Summary – French War refugee Babette works for 2 sisters & their ascetic sect. When she cooks a feast they reluctantly eat but soon the grace of the meal transforms all, including a former suitor of one of the sisters.
Babette’s Feast is a high regarded Danish Academy Award winning movie from 1987.
The setting of the film is a barren, windswept coastal village of Denmark in the 19th century. The village is populated by a very conservative and pious community of Protestant believers. It is led by two elderly sisters who struggle to maintain the faithfulness and the spirit of the community, which is aging and growing quarrelsome. When Babette, a political refugee from Paris, turns up in their village, the sisters charitably take her in and make her their housekeeper. They ask Babette to cook their very simple fare, for extravagance of any kind is suspect, and enjoyment of worldly pleasures (including lavish eating and drinking) is sinful.
For fourteen years the three women live together amicably. Fourteen years pass. The parishioners meet regularly for prayer and a meal at the sisters’ home. But their meals are as filled with grumbling and bickering as they are with prayers and hymns. They harbor resentments and grudges against each other for wrongs committed long ago. Interestingly, their bickering always stops when Babette enters the room to serve their simple meal. A disapproving glance or a clearing of her throat is enough to bring shame and silence. Her mere presence is a rebuke to unworthy words or thoughts.
Then Babette, quite astonishingly, receives a letter from a friend in Paris saying that she has won the Parisian lottery. She asks the sisters if she can use her winnings to prepare a feast for them, in thanks for all they have given her over the past fourteen years. They reluctantly agree.
What the sisters did not know was that prior to fleeing Paris, Babette had been a famous chef. With her lottery winnings she imports china and crystal, wines and rare foods, to prepare a dinner for the village as magnificent as the meals she made as a Parisian chef.
Initially the sisters and the townsfolk are reluctant to enjoy the feast. They fear it is indulgent and dangerous.
But as this meal progresses, it has an incredible effect on those present. This meal marked by stunning beauty, savory tastes, and lavish generosity elicits joy and laughter. Apologies are made around the table and old wounds are healed. Wonder is aroused at the breathtaking gifts of life.

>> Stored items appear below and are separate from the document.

Calculated properties

SrCdC2N4 (space group P2/m)
functional: DFT (PBEsol)
atomic volume: 14.8 Å^3/atom

Hf2RhAu3 (space group P4mm), -1% uniaxial strain along [110]
functional: SevenNet-0 (machine-learned potential)
atomic volume: 18.1 Å^3/atom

DFT results

monoclinic Cu₂SiS₃ was studied in PBEsol, where its mean atomic volume equals 17.1 Å³/atom. SnO2 in Ama2 was studied in SOGGA, where its mean atomic volume equals 22.1 Å³/atom. Experiment gives SnO2 (P42/mnm) a volume of 11.91 Å³/atom (diffraction). InSnSb in P3m1 was studied in vdW-DF3-opt1, where its mean atomic volume equals 28.7 Å³/atom. VRuCoPt in P1̄ was studied in r2SCAN, where its mean atomic volume equals 12.8 Å³/atom. Within HISS+SOC, Nb2WTaC4 in Cm is found to have a mean atomic volume of 11.0 Å³/atom. ScHfN in P6̄m2 was studied in rMS-RPBEl, where its mean atomic volume equals 15.6 Å³/atom. Within LDA, Mg2GeO4 in Fd-3m is found to have a mean atomic volume of 9.8 Å³/atom. In experiments on it, the volume is 10.01 Å³/atom (diffraction). PtO2F2 in P-1 was studied in rVV10, where its mean atomic volume equals 13.2 Å³/atom. Within r2SCAN+D3(BJ), WSSe in R3m ((0001)-plane biaxial strain: +1%) is found to have a mean atomic volume of 19.4 Å³/atom. Within r2SCAN, Sn₃Si₅GeC₃ in Cm ((001)-plane biaxial strain: -1.5%) is found to have a mean atomic volume of 17.8 Å³/atom. BaCaZnAg in Amm2 was studied in r2SCAN+SOC, where its mean atomic volume equals 31.6 Å³/atom. Zr₂Ge in P4/nmm was studied in r2SCAN-L, where its mean atomic volume equals 20.2 Å³/atom. hcp metallic silver in P6₃/mmc ((112̄0)-plane biaxial strain: -1%) was studied in r2SCAN, where its mean atomic volume equals 17.2 Å³/atom. When unstrained Ag (P63/mmc) is measured, the volume is 17.81 Å³/atom (diffraction). Sc₂HfAlN in P4/mmm was studied in MACE-MPA-0 (machine-learned potential), where its mean atomic volume equals 16.9 Å³/atom. Co₃Ni in Pm3̄m (at 6 gigapascals) was studied in HISS, where its mean atomic volume equals 10.9 Å³/atom. Within HSE12, B2 NiMn in Pm-3m is found to have a mean atomic volume of 13.0 Å³/atom. As measured, it has a volume of 13.23 Å³/atom (diffraction). Within PBEsol, NiF3 in Pm-3m is found to have a mean atomic volume of 12.6 Å³/atom. Ge₃Si₁₁ in R3m was studied in PBEsol, where its mean atomic volume equals 20.6 Å³/atom. TiNbCu₃Al₃ in P4mm was studied in PBEsol, where its mean atomic volume equals 14.4 Å³/atom. Within LDA, ZrNH in F4̄3m is found to have a mean atomic volume of 10.1 Å³/atom. Li₂TlI₃ in P4̄m2 (at 2 gigapascals) was studied in r2SCAN, where its mean atomic volume equals 31.6 Å³/atom. Mo₂Co₅Pt in Amm2 was studied in SevenNet-0 (machine-learned potential), where its mean atomic volume equals 12.3 Å³/atom. SrCaAuAg in F-43m was studied in r2SCAN, where its mean atomic volume equals 26.3 Å³/atom. BaSrPdGa in R3m (at 2 GPa) was studied in vdW-DF2, where its mean atomic volume equals 35.1 Å³/atom. Within PBEsol, InPbI2Br in Cm is found to have a mean atomic volume of 39.1 Å³/atom. β-manganese monoboride ((100)-plane biaxial strain: -2%) was studied in PET-OMat-S (machine-learned potential), where its mean atomic volume equals 8.2 Å³/atom. Experimentally, unstrained MnB (Pnma) has a volume of 8.59 Å³/atom (300 K, diffraction). Within PBEsol, diyttrium triselenide in C2/m ((001)-plane biaxial strain: +3%) is found to have a mean atomic volume of 28.7 Å³/atom. Within TPSS, CaYCdAg in F4̄3m is found to have a mean atomic volume of 25.3 Å³/atom. LiAgTe in Cmme was studied in HSE06, where its mean atomic volume equals 27.6 Å³/atom. Within PBEsol, Ba₃Mg₅Ge₄ in P4̄3m is found to have a mean atomic volume of 29.1 Å³/atom. FeGa₂Te₄ in P4̄2m was studied in HISS (remark: not the ground state), where its mean atomic volume equals 30.8 Å³/atom. SrZnCdF₆ in P312 was studied in optB88-vdW, where its mean atomic volume equals 15.6 Å³/atom.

DFT results

At the HSE06@PBE level, a 2D sheet of rhombohedral Sb<sub>2</sub>Se<sub>2</sub>Te [R3m, no. 160] (2 layers) (remark: doubtful) shows an ionization potential (IP) of 4.6 eV.
At the DFT-HSE06 level, cubic LiAlH<sub>4</sub>(110) [P-43m, no. 215] (11.3 Å film) shows an ionization potential (IP) of 7.9 eV.
At the DFT-HSE06 level, hexagonal CdTe(10-10) (16.2 Å film) shows an ionization potential (IP) of 5.8 eV. Measurements on CdTe (F-43m) find an ionisation energy of 5.8 eV.
At the RPBE level, β-AgAlO<sub>2</sub>(010) (6.9 Å film) shows an ionization potential (IP) of 5.7 eV.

First-principles data

tetragonal CaCuN [#131] by r²SCAN → modulus of elasticity in shear 53 GPa, elastic modulus (E) 137 GPa
rhombohedral Co2Fe8Si [#166] by r²SCAN → compression modulus 181 GPa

The General, a suitor of one of the sisters can not contain himself by the end of the meal. He rises, clinks his spoon on his glass, and delivers an address on grace, the grace of God which transcends time and distance, and which “proclaims a general amnesty” to all. No longer is he a vain man parading his lofty position before Martine, the woman who had rejected him. He concludes by quoting Pastor’s favorite Psalm (85:5-10): “Mercy and truth have met together. Righteousness and bliss have kissed one another.”
For the villagers, Babette’s feast becomes an occasion of utter grace. Their cramped and worried hearts are opened to life’s goodness and God’s gifts, all because of the experience of a blessed, shared meal.
Babette’s life becomes an image of Christ as the banquet host. There are other similariteis
There are other similarities. Both Jesus and Babette fled to foreign countries. Jesus often called himself a servant, taking that role when he washed the feet of his disciples. Babette worked for fourteen years as an unpaid servant. Like Christ in St. Paul’s letter to the Philippians (2:6-8) Babette “emptied” herself. She forsook her culinary authority and allowed herself to be taught how to make a simple gruel, which she transformed into a worthy meal.
Most central to this film, however, is the theme of extravagant love and grace. Babette gives everything she has to deliver a group of people from their spare, colorless, and loveless, religion. She invites those who have chosen meagerness to a feast, to taste with joy the abundance of life. She transforms a little gathering of ascetics into an affair of beauty and splendor. As an image of Christ the Lover (and, we ought to add, Artist), she has wooed them out of the darkness and into the light of the Creator God’s presence.